**TASK PROMPT:** Read through the entries below and return each line with the word "learned".

Stored data
Segment Open
DFT results

HSE06 ΔSCF on r²SCAN+rVV10 geometries run on β-Si3N4(0001) (6.0 NH2/nm², 6.0 NH/nm²), surface N atom (bonded to 2 Si, and to Hf of the adsorbate; 1.4 Å below the adsorbate-free surface's top heavy atom) beside the adsorbed product of the step Hf-N-H* + Ti(NMe2)4 → Hf-N-Ti(NMe2)3* + HNMe2 (earlier: HfCl4 binds at N-H and loses Cl as HCl, then NH3 replaces the grafted group's Cl with NH2, releasing HCl (three times)), surface coverage 0.67 nm⁻² (remark: its lab check passed, but had no case like this; the product may have lower forms) finished: core-level N 1s binding energy (from the vacuum level of the adsorbate-free surface, calibrated to one measured line) = 399.56 eV, core-level N 1s binding-energy shift (relative to the substrate's own line) = -0.88 eV
r²SCAN ΔSCF on r²SCAN+rVV10 geometries run on (101)-oriented α-cristobalite SiO2 with a single-silanol surface concentration of 4.9 × 10¹⁴ cm⁻², N atom (in a molecule with no bond to the surface; bonded to H and 2 C; donating an H bond to O) of intact adsorbed imidazole, surface coverage 0.61 nm⁻² (remark: its lab check passed, but had no case like this) finished: core-level N 1s binding energy (from the vacuum level of the adsorbate-free surface, calibrated to one measured line) = 406.26 eV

DFT results

Task: estimate the rev-vdW-DF2 result for an ordered monolayer of the thiol C10H5F17S (R-SH → RS* + ½ H2, R = 1H,1H,2H,2H-perfluorodecyl) on bare Cu(111) (3.04 molecules per nm², 1 per cell) (remark: not checked against measurements; without the metal adatoms that real thiolates bind).
Answer: energy change per molecule on reaction of the gas with the uncoated surface (negative if energy is released) -1.81 eV and reaction energy per unit area relative to the uncoated surface and gas-phase molecules (negative = favorable) -5.5 eV/nm²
HSEsol predicts that Nb substituting for W in WMoS3Te (space group P3m1) (under -1.5% of biaxial strain in the (0001) plane (on the ordered crystal's own axes), 1 in 4) (remark: doubtful) has a cell spin magnetic moment of 0.500 μ_B and a max. atomic spin moment ms of 0.087 μ_B.

GGA-PBE gives the point defect Ta_Sn in Ba₂SnTiO₆ (space group Fm-3m) (substitution level 1/4) (remark: doubtful) a cell spin magnetic moment of 0.185 μ_B and a max. atomic spin moment ms of 0.043 μ_B.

DFT results

Q: What does HSE06 give for Ti6C2N (space group P42/mnm)?
A: The D(E) averaged from about 0.4 eV below to about 0.4 eV above EF is 0.410 states/eV per atom.

Q: What does HSE06+D3(BJ) give for a neutral Hf vacancy (V_{Hf}) (site 1 of 2) in Hf2Zr2NbS10 (space group P3m1) (45-atom host supercell) (remark: doubtful: the cells may differ in a second way, such as a distortion that only some of them made, so their differences needn't come from the stated change)?
A: The D(E) averaged from about 0.4 eV below to about 0.4 eV above EF is 0.099 states/eV per atom.

Task: estimate the HSE06 result for In5As3Sb2 (space group C2/m).
Answer: D(E) averaged from about 0.4 eV below to about 0.4 eV above EF 0.454 states/eV per atom

Q: What does HSE06 give for a Co-for-Ni substitution (Co_{Ni}) in Ru3NiAl4 (space group Pmmm) (16.7% Co doping)?
A: The D(E) averaged from about 0.4 eV below to about 0.4 eV above EF is 0.292 states/eV per atom.

Task: estimate the PBEsol result for a Cd-for-In substitution (Cd_{In}) (3-fold site) in In2S (space group R-3m) (1 out of 16).
Answer: D(E) averaged from about 0.4 eV below to about 0.4 eV above EF 0.307 states/eV per atom

Q: What does HSE06 give for UNi4Pt (space group R3m)?
A: The D(E) averaged from about 0.4 eV below to about 0.4 eV above EF is 0.598 states/eV per atom.

Q: What does SOGGA give for a neutral Sn vacancy (V_{Sn}) (next to 3 In, 4 Ni and 2 Rh) in RhNi5In3Sn3 (space group Pmm2) (24-atom host supercell)?
A: The D(E) averaged from about 0.4 eV below to about 0.4 eV above EF is 0.539 states/eV per atom.

Task: estimate the r²SCAN+SOC result for Au4Ag2Cd3 (space group C2/m).
Answer: D(E) averaged from about 0.4 eV below to about 0.4 eV above EF 0.306 states/eV per atom

Task: estimate the N12 result for a neutral Sn vacancy (V_{Sn}) (next to 3 Si and 1 Sn) in SiSn (space group P2/m) (24-atom host supercell).
Answer: D(E) averaged from about 0.4 eV below to about 0.4 eV above EF 0.261 states/eV per atom

Q: What does HSE06 give for a neutral As vacancy (V_{As}) (next to 3 Hf and 3 Sr) in SrHf3As4 (space group P63/mmc) (48-atom host supercell)?
A: The D(E) averaged from about 0.4 eV below to about 0.4 eV above EF is 0.307 states/eV per atom.

Task: estimate the vdW-DF3-opt1 result for a Tl-for-In substitution (Tl_{In}) in Ti4InN2S (space group P-6m2) (1 out of 4).
Answer: D(E) averaged from about 0.4 eV below to about 0.4 eV above EF 0.506 states/eV per atom

Task: estimate the r²SCAN result for a neutral V vacancy (site 2 of 2) in V2W (space group P63/mmc) (36-atom cell).
Answer: D(E) averaged from about 0.4 eV below to about 0.4 eV above EF 0.767 states/eV per atom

[RPBE] Nb2PdBe3 in P63/mmc, (0001) surface, slab: large: DFT-RPBE adsorption energy E_ads of S = -2.58 eV
[RPBE] In2Pd2Y (010) in No. 11, slab: large: DFT-RPBE adsorption energy E_ads of S = -2.322 eV
[RPBE] Tc3Mo2Ti3 in No. 71 (remark: −2.76 eV and −3.00 eV on other faces): DFT-RPBE adsorption energy E_ads of S = -2.78 eV
[RPBE] CsCl-type AgSc (100), slab: large: DFT-RPBE adsorption energy E_ads of S = -3.71 eV
[RPBE] spinel Rh2NiS4 (110), slab: large: DFT-RPBE adsorption energy E_ads of S = 0.03 eV
[RPBE] stannite-type copper zinc germanium selenide (110), slab: large: DFT-RPBE adsorption energy E_ads of S = 0.48 eV
[RPBE] Cu8Mg (110) in No. 139, slab: large (remark: relaxed again to a volume 9% larger than its try's): DFT-RPBE adsorption energy E_ads of S = -1.64 eV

DFT results

LDA gives CaLaIrZn [#38] an average DOS within approximately ±0.2 eV of the Fermi level of 0.698 states/eV per atom and an avg. Fermi velocity v_F of 3.431 10⁵ m/s.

Computed values

Q: What does PBEsol+D3(BJ) give for a sulfur-for-chlorine substitution (S_Cl) in lithium chloride (LiCl) in Immm, no. 71 (+1.5% biaxial strain in the (110) plane, 1/27 doping)?
A: The net spin moment of the cell is 1 μB and the largest spin moment on one atom is 0.508 μB.

Task: estimate the DFT (LDA) result for a tellurium-for-bromine substitution (Te_Br) (site 3 of 3) in niobium tetrabromide (NbBr₄) in C2/m, no. 12 (4.17% Te substitution) (remark: doubtful: the moment doesn't fit the electron count, so bands are partly filled on this k-mesh).
Answer: net spin moment of the cell 0.880 μB and largest spin moment on one atom 0.559 μB

Q: What does DFT (LDA) give for a cadmium-for-aluminum substitution (Cd_Al) in Sc₂InAlN₄ in Pmm2, no. 25 (1 out of 4) (remark: doubtful)?
A: The net spin moment of the cell is 0.403 μB and the largest spin moment on one atom is 0.076 μB.

Task: estimate the PBE+D3(BJ) result for a neutral molybdenum vacancy (V_Mo) in 2H-molybdenum disulfide in P6₃/mmc, no. 194 (cell size N_atoms = 24) (remark: doubtful: the moment doesn't fit the electron count, so bands are partly filled on this k-mesh).
Answer: net spin moment of the cell 1.837 μB and largest spin moment on one atom 0.236 μB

First-principles data

| crystal | space group | case | method | remark | result |
|---|---|---|---|---|---|
| dititanium oxide | #136 | - | PBEsol | - | density of states within about 0.2 eV of the Fermi level 0.625 states/eV per atom |
| Fe2AsBr | #160 | - | MACE-MPA-0 (machine-learned potential) | not the ground state; doubtful: it relaxed to a cell whose proportions differ from the given one's by over 8% | shear modulus (Hill average) 20.19 GPa; Young's modulus (Hill average) 52.89 GPa; elastic constant C11 55.44 GPa; elastic constant C12 20.07 GPa; elastic constant C13 44.48 GPa; elastic constant C33 169.5 GPa |
| SnSi4C3Ge2 | #44 | (100) biaxial strain, ε = -0.5% | r²SCAN+rVV10 | - | lattice constant a 3.123 Å; lattice constant b 3.210 Å; lattice constant c 31.63 Å; density 4.319 g/cm³; mean distance to the nearest neighbour 2.022 Å; shortest distance from Si to its first shell of neighbours 1.803 Å |
| Ti6Y2N | #164 | lattice parameters set to Ti6In2N values | HSE06 | - | calculated band gap 0.00 eV |
| Pb2CuWO6 | #12 | - | r²SCAN | - | density 9.682 g/cm³; mean distance to the nearest neighbour 2.038 Å; lattice constant a 10.31 Å; lattice constant b 5.438 Å; lattice constant c 5.456 Å; β of the conventional cell 121.8 ° |
| YMoN2 | #166 | - | PET-OMAD-S (machine-learned potential) | - | lowest optical phonon at the zone centre (negative if imaginary) 153.1 cm⁻¹ |
| V2Si | #139 | - | r²SCAN-L | - | density of states within about 0.2 eV of the Fermi level 0.553 states/eV per atom; mean Fermi velocity 3.357 10⁵ m/s |
| Hg2Pb3SnS6 | #156 | - | PBEsol | - | formation energy -0.37 eV/atom |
DFT results

r2SCAN+rVV10 gives TiOCl$_3$ (space group P2$_1$) a Ti–O nearest-neighbor distance of 1.92 Å, a minimum Cl–Cl interatomic distance of 2.01 Å and a Ti–Cl nearest-neighbor distance of 2.18 Å.
r2SCAN+rVV10 shifted to the HSE06 gap gives K2YbMgAs2 (space group P-4m2) a theoretical offset of the absorption onset above the band gap of 0.27 eV, a direct absorption onset at α = 10 μm⁻¹ of 1.75 eV, a direct-transition absorption coefficient α(589 nm) of 14 per μm and an ideal solar cell efficiency for a 0.5 μm thick absorber with direct absorption only of 27.4 %.
r2SCAN+U+rVV10 gives ferric fluoride (space group R$\bar{3}$) an atomic volume of 13.3 A^3/atom. When FeF3 (R-3c) is measured, the volume is 12.98 Å³/atom (diffraction).
DFT (r2SCAN) predicts that Ca3NiC4 (space group C2/m) has a bulk resistivity times mean free path along the axis where the product is largest of 33.9 ×10⁻¹⁶ Ω m².
DFT (r2SCAN) gives intermetallic VPd$_{11}$ (space group Cmmm) a modulus of elasticity in shear of 59.5 GPa, a Young modulus of 161 GPa, a Poisson ratio (ν) of 0.35, a mass per unit volume of 11.5 g/cm³, a bulk modulus of elasticity of 183 GPa and a universal anisotropy index (5G_V/G$_R$ + K$_V$/K$_R$ − 6) of 1.5.
DFT (r2SCAN) predicts that LaZn2Ga2 (space group I4/mmm) has a reflectance at 450 nm of 54 %, a reflectance at 550 nm of 56 %, a reflectance at 633 nm of 54 % and a reflectance at 650 nm of 54 %.
r2SCAN+U+rVV10 shifted to the HSE06 gap gives Cs2CdVBr6 (space group Fm-3m) a direct-transition absorption coefficient α(589 nm) of 0.00 per μm and an ideal solar cell efficiency for a 0.5 μm thick absorber with direct absorption only of 0.7 %.
r2SCAN+rVV10 gives rubidium uranium selenide (RbUSe$_2$) (space group P6$_3$/mmc) an atomic volume of 31.7 A^3/atom.
r2SCAN shifted to the HSE06 gap predicts that barium indium molybdenum oxide (Ba$_3$In$_2$MoO$_9$) (space group Immm) has a refractive index n$_a$ at 589 nm of 2.23, a real part of the refractive index for E ∥ b at 589 nm of 2.24 and a n$_c$(589 nm) of 2.23.
DFT (r2SCAN) gives the 193Ir Mössbauer spectrum of intermetallic Ca$_3$IrGa$_2$ (space group Pnma) an Ir isomer shift relative to Ir metal of 1.34 mm/s.
r2SCAN+rVV10 gives Ir(SO$_4$)$_2$ (space group C2/m) a mass per unit volume of 4.54 g/cm³.
DFT (r2SCAN) predicts that intermetallic V$_2$Pd$_3$Au$_2$ (space group P$\bar{1}$) has a Drude plasma frequency of 2.85 eV, a √⟨v_F²⟩ of 2.61 ×10⁵ m/s, a ρλ of 17.8 ×10⁻¹⁶ Ω m², a minimum plasma frequency of 2.33 eV, a largest intraband plasma frequency of 3.37 eV and a best-axis ρλ of 14.0 ×10⁻¹⁶ Ω m².
r2SCAN+U gives K3Co(NO2)6 (space group Fm-3) an average QTAIM charge of K of 0.90 e, an average QTAIM charge of Co of 1.24 e, an average QTAIM charge of N of 0.48 e and an average QTAIM charge of O of -0.57 e.
DFT (r2SCAN) predicts that LaY$_2$Mg$_3$Rh$_2$Pt (space group Amm2) has a reflectance at 450 nm of 55 %, a reflectance at 550 nm of 57 %, a reflectance at 633 nm of 57 % and a reflectance at 650 nm of 58 %.
r2SCAN+SOC predicts that GeS (space group P4/nmm) has a SOC-induced valence-band spin splitting of 0.00 meV, a spin-splitting parameter α of the valence band of 0.00 eV Å, a conduction-electron spin splitting of 0.00 meV and a linear spin-splitting coefficient of the conduction band of 0.00 eV Å.
DFT (r2SCAN) gives intermetallic Ta$_2$Ir$_2$In (space group P4/mbm) a Fermi-level DOS including spin-orbit effects of 0.51 per eV per atom.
Segment Closed
**OUTPUT OF THE TASK:**
| Fe2AsBr | #160 | - | MACE-MPA-0 (machine-learned potential) | not the ground state; doubtful: it relaxed to a cell whose proportions differ from the given one's by over 8% | shear modulus (Hill average) 20.19 GPa; Young's modulus (Hill average) 52.89 GPa; elastic constant C11 55.44 GPa; elastic constant C12 20.07 GPa; elastic constant C13 44.48 GPa; elastic constant C33 169.5 GPa |
| YMoN2 | #166 | - | PET-OMAD-S (machine-learned potential) | - | lowest optical phonon at the zone centre (negative if imaginary) 153.1 cm⁻¹ |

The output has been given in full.